Time and Again
by Jack Finney
Simon & Schuster, 1970

Si Morley is selected, for reasons unclear, to take part in a top secret government project -- a blue-sky, nutty project, an attempt to time travel with no technology or weird physics. The project's founder believes that the only difference between experiencing the current point in time (1970, in the book), and any other time is purely in the mind; if you believe that you are in 1475, you will find that you are indeed in 1475. With a bit of practice and a bit of hypnosis, this is proven to be true.

Okay, this sounds a bit wacky -- both to us and to Si. But once Si is actually in his time of choice -- mid-winter in the New York of 1882 -- the story moves into an excellent bit of historical fiction, surpassing Connie Willis for carefully-researched historical settings. While this usually, and correctly, identified as a work of science fiction, it is also an excellent and detailed history of everyday life in New York circa 100 years ago, and it is worth reading for that alone.

The writing style is a bit 1970s -- a little bit more plodding and egocentric than modern works, and steeped with a mild but constant and unapologetic sexism. However, it is not one of the works of hack science fiction that exploded onto shelves during the seventies, and and is both well-written and engaging. That said, it is science fiction only in the sense that it involves time travel rather than fairies or dragons; the 'science' is basically "believe it and it will happen", and even at that it could use some more filling out of the theory behind what's happening.

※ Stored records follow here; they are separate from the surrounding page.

Computed values

[optPBE-vdW] AgAl4 (R-3m), on the lattice of CoAl4: D(E) averaged from about 0.2 eV below to about 0.2 eV above EF = 0.321 states/eV per atom
[AM05] TaNbGe2Si2 (C2/m): D(E) averaged from about 0.2 eV below to about 0.2 eV above EF = 0.291 states/eV per atom
[LDA] LiCu6Ge (P-6m2): D(E) averaged from about 0.2 eV below to about 0.2 eV above EF = 0.279 states/eV per atom
[MS2] Hf2GaZn3 (R-3m): D(E) averaged from about 0.2 eV below to about 0.2 eV above EF = 0.801 states/eV per atom
[LDA] LuWO4 (Cmmm) (remark: doubtful: a missing or small moment may come from starting with too little spin, or none): D(E) averaged from about 0.2 eV below to about 0.2 eV above EF = 0.491 states/eV per atom
[HSE06] MgLaIr2Ge2 (P-3m1): D(E) averaged from about 0.2 eV below to about 0.2 eV above EF = 0.378 states/eV per atom
[r2SCAN] MgPdZn (Amm2): D(E) averaged from about 0.2 eV below to about 0.2 eV above EF = 0.246 states/eV per atom, ħω_p (directional average) = 6.143 eV, orientation-averaged ρλ product = 12.85 10⁻¹⁶ Ω m²
[PBEsol] RaAu2Cl6 (Immm): D(E) averaged from about 0.2 eV below to about 0.2 eV above EF = 0.144 states/eV per atom
[WC] ScRuCo2C (P4/mmm), +2% biaxial strain in the (001) plane: D(E) averaged from about 0.2 eV below to about 0.2 eV above EF = 0.428 states/eV per atom, degree of spin polarisation around EF = -48.40 %, maximum spin magnetic moment on a single atom = 0.574 μ_B
[r2SCAN] HfTi3Zn2 (P4mm), lattice fixed to that of HfTi3Cu2: D(E) averaged from about 0.2 eV below to about 0.2 eV above EF = 0.862 states/eV per atom, ħω_p (directional average) = 3.955 eV, ħω_p,ab = 4.192 eV, ωp ∥ c = 3.434 eV, orientation-averaged ρλ product = 10.84 10⁻¹⁶ Ω m², bulk resistivity × MFP, basal plane = 9.661 10⁻¹⁶ Ω m²
[MS-B86bl] YSc3Zn4 (P4/mmm): D(E) averaged from about 0.2 eV below to about 0.2 eV above EF = 0.875 states/eV per atom
[HSE06] fcc Ir (Fm-3m), ε = -2.25% along [111], all other strain components zero: D(E) averaged from about 0.2 eV below to about 0.2 eV above EF = 0.695 states/eV per atom, mean carrier speed at the Fermi energy = 9.810 10⁵ m/s
[HSE06] CdBi2SiN4 (I-42m), under an applied pressure of 10 GPa: D(E) averaged from about 0.2 eV below to about 0.2 eV above EF = 0.051 states/eV per atom
[HSE06] Ti2TaN3 (Immm): D(E) averaged from about 0.2 eV below to about 0.2 eV above EF = 0.347 states/eV per atom
[PBEsol] Mg2RuGa3 (R-3m), -3% biaxial (0001) strain at constant perpendicular cell length: D(E) averaged from about 0.2 eV below to about 0.2 eV above EF = 0.359 states/eV per atom, strain-induced change in total energy = 21.70 meV/atom, direction-averaged in-plane stress σip (positive for tension) = -7.691 GPa
[N12] MgTi2W (P4/mmm): D(E) averaged from about 0.2 eV below to about 0.2 eV above EF = 1.087 states/eV per atom, mean carrier speed at the Fermi energy = 2.512 10⁵ m/s, isotropic shear modulus μ (Hill approximation) = 43.59 GPa, Young's modulus (Voigt–Reuss–Hill average) = 114.3 GPa, C11 = 207.8 GPa, C12 = 93.70 GPa
[r2SCAN] ThCr2Si2-type SrRh2As2, ε = +3.6% along [001], all other strain components zero: D(E) averaged from about 0.2 eV below to about 0.2 eV above EF = 0.612 states/eV per atom, strain-induced change in total energy = 6.851 meV/atom, uniaxial stress σ (positive in tension) = 3.035 GPa
[r2SCAN] SrAu2Sn2 (I4/mmm): D(E) averaged from about 0.2 eV below to about 0.2 eV above EF = 0.399 states/eV per atom, ħω_p (directional average) = 6.143 eV, ħω_p,ab = 6.678 eV, ωp ∥ c = 4.899 eV, orientation-averaged ρλ product = 12.80 10⁻¹⁶ Ω m², bulk resistivity × MFP, basal plane = 10.92 10⁻¹⁶ Ω m²
[MS-B86bl] CuHfP2 (P4/nmm) (remark: doubtful: the average over energy may be far from the value at the Fermi level itself, and can even change the other way): D(E) averaged from about 0.2 eV below to about 0.2 eV above EF = 0.294 states/eV per atom
[r2SCAN] PdPt5 (C2/m): D(E) averaged from about 0.2 eV below to about 0.2 eV above EF = 1.706 states/eV per atom
[AM05] Ti4C2AsSe (P-6m2): D(E) averaged from about 0.2 eV below to about 0.2 eV above EF = 0.454 states/eV per atom
[AM05] YTi2Ga4 (I4/mmm) (remark: doubtful: the average over energy may be far from the value at the Fermi level itself, and can even change the other way): D(E) averaged from about 0.2 eV below to about 0.2 eV above EF = 0.806 states/eV per atom
[mBEEF] YPt2In (Fm-3m), on the lattice of ScPt2In: D(E) averaged from about 0.2 eV below to about 0.2 eV above EF = 0.392 states/eV per atom, mean carrier speed at the Fermi energy = 8.761 10⁵ m/s
[rMS-RPBEl] Cs2AuCdI (P4/nmm), under an applied pressure of 2 GPa: D(E) averaged from about 0.2 eV below to about 0.2 eV above EF = 0.279 states/eV per atom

Simulation summary

## CuIr₂Zr (P4/mmm, #123)
PET-OMat-S (machine-learned potential) results
shear modulus (Hill average): 96.95 GPa
Young's modulus (Hill average): 252.3 GPa
elastic constant C11: 301.9 GPa
elastic constant C12: 151.7 GPa
elastic constant C13: 171.1 GPa
elastic constant C33: 314.0 GPa

## MnWP2 (P63/mmc)
PET-OMat-S (machine-learned potential) results
shear modulus (Hill average): 112.3 GPa
Young's modulus (Hill average): 274.9 GPa
elastic constant C11: 241.7 GPa
elastic constant C12: 77.26 GPa
elastic constant C13: 137.4 GPa
elastic constant C33: 377.6 GPa

## CoVSe3 (P21/m)
MACE-MPA-0 (machine-learned potential) results
shear modulus (Hill average): 33.74 GPa
Young's modulus (Hill average): 84.06 GPa
highest zone-centre vibration of the computed cell: 267.4 cm⁻¹
Poisson's ratio (Hill average): 0.246
longitudinal speed of sound in a polycrystal: 3.982 km/s
transverse speed of sound in a polycrystal: 2.312 km/s

## MgCaSrBa (Pm, #6), 2:2 superlattice
MACE-MPA-0 (machine-learned potential) results
shear modulus (Hill average): 7.80 GPa
Young's modulus (Hill average): 20.01 GPa
Poisson's ratio (Hill average): 0.283
longitudinal speed of sound in a polycrystal: 3.094 km/s
transverse speed of sound in a polycrystal: 1.702 km/s
elastic Debye temperature: 159.2 K

## SnAlPd₂ (P2₁/c, #14), 2:2 superlattice
MACE-MPA-0 (machine-learned potential) results
shear modulus (Hill average): 35.86 GPa
Young's modulus (Hill average): 95.55 GPa
Poisson's ratio (Hill average): 0.332
longitudinal speed of sound in a polycrystal: 4.129 km/s
transverse speed of sound in a polycrystal: 2.069 km/s
elastic Debye temperature: 264.8 K

## Fe4Ti2SiGe (P4/mmm), 1 + 1 superlattice
PET-OMat-S+D3(BJ) (machine-learned potential) results
shear modulus (Hill average): 150.2 GPa
Young's modulus (Hill average): 371.5 GPa
Poisson's ratio (Hill average): 0.237
longitudinal speed of sound in a polycrystal: 7.546 km/s
transverse speed of sound in a polycrystal: 4.432 km/s
elastic Debye temperature: 649.9 K

## SnGeS₄ (P222₁, #17), 2:2 superlattice
PBEsol results
shear modulus (Hill average): 10.76 GPa
Young's modulus (Hill average): 26.76 GPa
Poisson's ratio (Hill average): 0.244
longitudinal speed of sound in a polycrystal: 3.021 km/s
transverse speed of sound in a polycrystal: 1.758 km/s
elastic Debye temperature: 197.5 K

## Hf₂TeSe (Pmc2₁, #26)
MACE-MPA-0 (machine-learned potential) results
remark: doubtful: it relaxed to a cell whose proportions differ from the given one's by over 8%
shear modulus (Hill average): 36.20 GPa
Young's modulus (Hill average): 96.02 GPa
highest zone-centre vibration of the computed cell: 166.5 cm⁻¹
Poisson's ratio (Hill average): 0.326
longitudinal speed of sound in a polycrystal: 3.634 km/s
transverse speed of sound in a polycrystal: 1.846 km/s

## MoCr5Al2 (P-4m2)
MACE-MPA-0 (machine-learned potential) results
shear modulus (Hill average): 103.2 GPa
Young's modulus (Hill average): 260.4 GPa
elastic constant C11: 347.8 GPa
elastic constant C12: 88.05 GPa
elastic constant C13: 94.81 GPa
elastic constant C33: 384.9 GPa

## SnInPt₂Ba₂Ge₄ (P4mm, #99), 1:1 superlattice
PET-MAD-S 1.6 (machine-learned potential) results
shear modulus (Hill average): 34.20 GPa
Young's modulus (Hill average): 89.05 GPa
Poisson's ratio (Hill average): 0.302
longitudinal speed of sound in a polycrystal: 3.791 km/s
transverse speed of sound in a polycrystal: 2.019 km/s
elastic Debye temperature: 234.3 K

## FeCrSiGe (P4/nmm, #129), 1:1 superlattice
MACE-MPA-0 (machine-learned potential) results
shear modulus (Hill average): 46.43 GPa
Young's modulus (Hill average): 125.2 GPa
Poisson's ratio (Hill average): 0.348
longitudinal speed of sound in a polycrystal: 5.246 km/s
transverse speed of sound in a polycrystal: 2.531 km/s
elastic Debye temperature: 370.5 K

## CoRhPt4 (Cmme), 2 + 2 superlattice
PET-OMat-S (machine-learned potential) results
shear modulus (Hill average): 85.56 GPa
Young's modulus (Hill average): 226.4 GPa
Poisson's ratio (Hill average): 0.323
longitudinal speed of sound in a polycrystal: 4.291 km/s
transverse speed of sound in a polycrystal: 2.194 km/s
elastic Debye temperature: 298.9 K

## TaNi2Al (Fm-3m)
EAM (force field) results
shear modulus (Hill average): 28.16 GPa
Young's modulus (Hill average): 78.70 GPa
elastic constant C11: 137.3 GPa
elastic constant C12: 123.5 GPa
elastic constant C44: 64.50 GPa
Poisson's ratio (Hill average): 0.398

## B2 MoW (Pm-3m), 1 + 1 superlattice
PET-OMAD-S (machine-learned potential) results
shear modulus (Hill average): 107.7 GPa
Young's modulus (Hill average): 286.2 GPa
Poisson's ratio (Hill average): 0.329
longitudinal speed of sound in a polycrystal: 5.310 km/s
transverse speed of sound in a polycrystal: 2.680 km/s
elastic Debye temperature: 358.8 K

## InBiSe2 (R-3m)
PET-OMAD-S+D3(BJ) (machine-learned potential) results
shear modulus (Hill average): 16.15 GPa
Young's modulus (Hill average): 43.83 GPa
elastic constant C11: 82.97 GPa
elastic constant C12: 37.05 GPa
elastic constant C13: 47.70 GPa
elastic constant C33: 48.75 GPa

## MnFeNi4GaSi (P4mm), 2 + 2 superlattice
MACE-MPA-0 (machine-learned potential) results
shear modulus (Hill average): 68.04 GPa
Young's modulus (Hill average): 179.7 GPa
Poisson's ratio (Hill average): 0.321
longitudinal speed of sound in a polycrystal: 5.720 km/s
transverse speed of sound in a polycrystal: 2.938 km/s
elastic Debye temperature: 431.8 K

DFT results

DFT-HSE06 predicts that monoclinic Sr2Bi2O2S3 in C2/m has a calculated minimum direct band gap of 2.17 eV, a calculated SOC-corrected band gap of 1.65 eV, a volumetric mass density of 5.82 g/cm3 and an E_compound − E_competing phases of 43 meV per atom. r2SCAN+rVV10, from the Fermi surface predicts that monoclinic lithium tin selenide Li3Sn4Se8 in C2/m has a ⟨ħω_p⟩ of 3.14 eV. DFT-r2SCAN gives orthorhombic strontium nickel hydride Sr2Ni10H in Cmmm a maximum local moment m_max of 0.62 Bohr magnetons, a μ0M of 0.31 T, an absolute spin polarisation at the Fermi level of 62 % and a FM stabilisation energy against the most favourable competing order of 10 meV per magnetic atom. B3LYP gives orthorhombic magnesium zinc sulfide MgZnS2 in Pna2_1 a ΔEf of -1.4 eV per atom. Measurements on ZrGa2 (Cmmm) find a volume of 17.69 Å³/atom (diffraction). DFT-r2SCAN gives orthorhombic ZrGa2 intermetallic in Cmmm a V/N of 18 Å3/atom. anisotropic Eliashberg theory in r2SCAN predicts that Y2ZrN3 in P-3m1 has an anisotropic Eliashberg Tc (r2SCAN, with any spin-orbit correction) of 1.0 K. DD-RSH-CAM with spin-orbit coupling gives tetragonal silver aluminum selenide AgAl5Se8 in P-42m a calculated DD-RSH-CAM minimum direct gap minus fundamental gap of 0.28 eV. DFT-r2SCAN gives hexagonal neodymium ruthenium boride NdRu3B2 in P6/mmm a volumetric mass density of 9.68 g/cm3, an E_compound − E_competing phases of 39 meV per atom and a N(EF) of 0.60 per eV per atom. DFT-r2SCAN gives Ni4Si in I4/m a V/N of 10 Å3/atom. r2SCAN+rVV10 gives rhombohedral yttrium bismuth selenide YBiSe3 in R3m a bulk modulus K of 34 GPa. Boltzmann equation in r2SCAN gives orthorhombic hafnium molybdenum nitride Hf3MoN6 in Cmc2_1 an off-diagonal share of the lattice thermal conductivity at 300 K from r2SCAN Boltzmann transport of 6.00 %, a κL,max/κL,min at 300 K (r2SCAN, BTE) of 1.68, a smallest principal value of the lattice thermal conductivity tensor at 300 K from the Boltzmann transport equation with r²SCAN of 4.37 W/(m K), an average phonon linewidth-to-frequency ratio at 300 K from the Boltzmann transport equation with r2SCAN of 1.70 % and a lattice thermal conductivity (κxx + κyy + κzz)/3 at 300 K in r2SCAN of 6.16 W/(m K). r2SCAN+U gives monoclinic dysprosium magnesium rhenium oxide Dy2MgReO6 in P2_1/c (temperature: 300) (remark: without scattering by spins) a lattice thermal conductivity along the most conductive direction at 300 K (BTE, r2SCAN+U) of 4.99 W/(m K), a κl,avg (300 K, isotopically pure, BTE, r²SCAN+U) of 4.73 W/(m K), a BTE-calculated LTC along the a axis at 300 K using r2SCAN+U of 4.77 W/(m K), a b-axis κL at 300 K from the phonon BTE with r2SCAN+U of 4.99 W/(m K) and a κL along c at 300 K (r2SCAN+U, phonon BTE) of 4.55 W/(m K). DFT-r2SCAN gives orthorhombic CaIrGa intermetallic in Pnma a bulk modulus K of 104 GPa. r2SCAN+rVV10, from the optical spectrum gives orthorhombic LaIrIn4 intermetallic in Cmcm a free-carrier plasma frequency ωp of 4.25 eV. ensemble Monte Carlo (on r2SCAN's valleys corrected by HSE06) predicts that monoclinic GeSiSe3 in C2/m has a percentage fall in electron velocity from its maximum on doubling the field of 20 %, a maximum electron drift velocity of 1.42 10⁷ cm/s, an applied field needed to bring electrons to 90% of their highest drift velocity of 60 kV/cm, a Monte Carlo electron mobility along the field of 330 cm²/(V s), a field E_peak of maximum electron drift velocity of 89 kV/cm and an electron ⟨E⟩ at 20 kV/cm of 0.047 eV. r2SCANh, of the electrons alone, at long wavelengths gives monoclinic TiGe2O6 in C2/c a refractive index anisotropy (Δn) of 0.089 and a real part of the refractive index of 1.880. DFT-r2SCAN gives rhombohedral praseodymium osmium oxide Pr6OsO12 in R-3 (remark: 4f moments left out; the magnetic order is undecided) a maximum local moment m_max of 0.91 Bohr magnetons, a μ0M of 0.08 T and a FM stabilisation energy against the most favourable competing order of 1 meV per magnetic atom. DFT-HSE06 predicts that orthorhombic Ba3GeO4 in Pmn2_1 has a ΔEf of -2.3 eV per atom. DFT-r2SCAN predicts that hexagonal Zr4SiC3 in P6_3/mmc has a volumetric mass density of 6.06 g/cm3, an E_compound − E_competing phases of 54 meV per atom, an energy of cohesion of 7.22 eV per atom and a N(EF) of 0.24 per eV per atom. DFT-r2SCAN predicts that orthorhombic Zn2SnSiN4 in Pmn2_1 has a ΔEf of -0.5 eV per atom. DFT-r2SCAN predicts that hexagonal Ti4Al3 intermetallic in P6/mmm has a net magnetization of 0.0 Bohr magnetons per atom. DFT-r2SCAN gives Cd8Te7Se in F-43m an e-ph coupling parameter for 0.1 doped holes per atom using the r²SCAN functional of 0.26, a logarithmic average phonon frequency ω_log at 0.1 holes per atom in r2SCAN of 5.5 meV, an anisotropic Tc at a doping of 0.1 holes per atom (r2SCAN) of 0.0 K and a r2SCAN superconducting transition temperature at a doping of 0.1 holes per atom of 0.0 K. r2SCAN+rVV10 gives monoclinic Y6C3Te2 in C2/m (remark: the magnetic order is undecided) a maximum local moment m_max of 0.04 Bohr magnetons, a μ0M of 0.06 T and an absolute spin polarisation at the Fermi level of 18 %. DFT-r2SCAN gives rhombohedral Ti5Sn2 intermetallic in R-3m a V/N of 18 Å3/atom.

Not that Finney stints on the wordcount. My edition is 400 pages of slow moving plot and paragraphs packed with careful historical description. It is sometimes a bit much. Even so, it is a most excellent book, and if you have any interest in time-travel/historical fiction you should absolutely check it out. Be warned, this is not the SF pap tricked out with some interesting history facts and bloody violence that you often see (perhaps exemplified by Robert Lynn Asprin's Time Scout series); this is serious history, à la Connie Willis' Blackout, with the science fiction riding along solely so that we can have a modern person to identify with, and who can properly note all the tiny (and large!) differences in day-to-day life that are overlooked on political- and science-based history tomes.

Time and Again was written as, and works well as, a stand alone work. However, in 1995, 25 years after the original, Jack Finney published a sequel, From Time to Time.